The Wooster Group A PINK CHAIR
(In Place of a Fake Antique)

[Theatre]

Commissioned as part of the Tadeusz Kantor centennial, A PINK CHAIR (In Place of a Fake Antique) revisits one of the Polish director’s final pieces. Neither homage, nor recreation of an original work, the show reveals the distinctive sensibilities of two driving forces of theatrical innovation, separated by language, culture and history. What brings them together, however, is their collective-based practice of theatre and radical freedom.

Since it was founded in 1975, the Wooster Group has continued to look to sources from the past as its inspiration for an experimental brand of theatre extending across all areas of performance, visual arts and multimedia.
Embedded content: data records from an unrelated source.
With AMSET without the carriers' screening of phonons (r2SCAN's bands fitted to HSE06's, with spin-orbit coupling), we obtain for CsInI₂ (No. 166) (temperature: 600, bands: hse06, carriers: electrons, doping: 19) a μ_n at 600 K from AMSET of 4 cm²/(V s), an AMSET electron mobility along the second-best axis at 600 K of 6 cm²/(V s), a Fröhlich scattering fraction for electrons in the impurity-free crystal at 600 K of 98 %, an intrinsic electron–polar-phonon scattering rate at 600 K of 757.5 per ps, an AMSET-calculated mobility at 600 K for an electron concentration of 10¹⁹ cm⁻³ of 4 cm²/(V s) and an electrical conductivity at an electron concentration of 10¹⁹ cm⁻³ and 600 K (AMSET) of 7 S/cm.
Calculations on BiIn₃S₆ (No. 11) with AMSET without the carriers' screening of phonons (r2SCAN's bands fitted to HSE06's, with spin-orbit coupling) yield a μ_n at 600 K from AMSET of 3 cm²/(V s), a maximum n-type power factor at 600 K (AMSET) of 2.5 μW/(cm K²), a thermoelectric power from AMSET for 10¹⁹ electrons/cm³ at 600 K of -419 μV K⁻¹, a peak n-type ZT at 600 K with an assumed lattice thermal conductivity of 0.14, an AMSET electron mobility along the second-best axis at 600 K of 1 cm²/(V s) and an intrinsic electron–polar-phonon scattering rate at 600 K of 416.9 per ps.
Calculations on Cs2NaBiCl6 (Fm-3m) with AMSET without the carriers' screening of phonons (r2SCAN's bands fitted to HSE06's, with spin-orbit coupling) yield a μ_n at 600 K from AMSET of 0.0 cm²/(V s), a maximum n-type power factor at 600 K (AMSET) of 0.6 μW/(cm K²), a thermoelectric power from AMSET for 10¹⁹ electrons/cm³ at 600 K of -463 μV K⁻¹, a peak n-type ZT at 600 K with an assumed lattice thermal conductivity of 0.03, an AMSET electron mobility along the second-best axis at 600 K of 0.0 cm²/(V s) and an intrinsic electron–polar-phonon scattering rate at 600 K of 1416.5 per ps.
Computed values

formula; space group; case; theory; remark; result
TeSO₄; C2/c, #15; pressure: 8 GPa; rev-vdW-DF2; -; harmonic mean of the directional hole effective masses 1.679 m₀
SnPtS₄; P2/m, #10; -; rVV10; -; "harmonic mean of the directional hole effective masses 0.490 m₀; Hill shear modulus 26.98 GPa; isotropic Young's modulus in the Voigt–Reuss–Hill (VRH) scheme 67.36 GPa; Poisson's ratio ν_H in the Hill approximation 0.248"
K₂TeCl₄Br₂; I4/mmm, #139; -; GGA-PBEsol; -; harmonic mean of the directional hole effective masses 1.239 m₀
YVO₄; I4₁/amd, #141; +2% biaxial (100) strain at constant perpendicular cell length; r²SCAN; -; "harmonic mean of the directional hole effective masses 4.250 m₀; average in-plane normal stress (+ tensile, − compressive) 6.633 GPa"
FeNb₂S₆; Cm, #8; +1.6% axial strain in the [010] direction; MS0; doubtful; harmonic mean of the directional hole effective masses 1.942 m₀
CaSbAsO₆; P3̄1m, #162; constrained to the SrSbAsO₆ lattice; OFR2; doubtful; harmonic mean of the directional hole effective masses 5.198 m₀
SbGaF₆; R3̄, #148; -; GGA-PBEsol; doubtful: two programs disagree under PBEsol; harmonic mean of the directional hole effective masses 1.981 m₀
C₂H₁₂Ga₂N₂; P2₁/c, #14; -; rVV10; doubtful; harmonic mean of the directional hole effective masses 2.177 m₀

According to r2SCAN, an In atom (with a share of the trapped electrons; neighbours O at 2.11, 2.26, 2.28 and 2.52 Å; nearest metal Ga at 2.64 Å; 2.87 Å from the defect) at interstitial H (charge -1; as a hydroxyl; nearest metals Ga at 2.4 Å, Ga at 2.4 Å, In at 2.6 Å, In at 2.7 Å and In at 2.9 Å) in a-InGaZnO$_4$ model prepared by cooling at 3 K/ps (remark: such values missed their lab check, which had only other elements; a learned potential made the glass; metals trap two of the electrons, and in HSE06 such forms are almost never as stable as charge +1) has a quadrupole coupling C_Q of ¹¹⁵In of -417 MHz and a field-gradient asymmetry η of 0.65.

Calculated properties

| compound | space group | functional | remark | ΔE_mix vs. Immm Au5SnAs2 and Immm Pd5SnAs2 [meV atom⁻¹] |
|---|---|---|---|---|
| PdAu4SnAs2 | Immm | rev-vdW-DF2 | doubtful: it includes the strain energy of another functional's geometry | -6.917 |
| Pd4AuSnAs2 | Immm | rev-vdW-DF2 | doubtful: it includes the strain energy of another functional's geometry | 0.169 |
| Pd3Au2SnAs2 | Cm | LDA | doubtful: it includes the strain energy of another functional's geometry | -8.346 |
a single Ru adatom on Cu(100) with Zn in a quarter of its top layer was studied in r²SCAN+rVV10 (remark: the added element's arrangement is assumed), where its shortest distance to an Cu atom at the most stable adsorption site equals 2.44 Å, its adsorption height at the most stable site, measured from the clean surface's topmost atom equals 1.60 Å, its Bader charge at the preferred adsorption site equals -0.09 e and its unsigned Hirshfeld spin moment of the adatom in its ground-state adsorption site equals 2.11 μ_B.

In A PINK CHAIR (In Place of a Fake Antique), the New York-based collective blends footage of rehearsals from the piece I Shall Never Return with theoretical writings by Tadeusz Kantor, and an interview with his daughter. This enables a dialogue to be set up between the performers onstage and the resonances of this burlesque, tragic work peopled with the shadows of Polish history. The piece at the core of the show is the farewell that Kantor, the flagship director of post-war Poland’s avant-garde, made in 1998 to the characters he had created. Accordingly, we come across a mystical bride, a soldier, a priest, and a prostitute, but also Ulysses, Penelope and the director himself, in a playing space which is somewhere between Ithaca and a Polish inn of dubious reputation. In the hands of the ever-inventive Wooster Group, this theatrical palimpsest, with the performance of songs helping to build up the sense of emotion, becomes a quest for lost time, an ode to the spirit-like powers of the theatre.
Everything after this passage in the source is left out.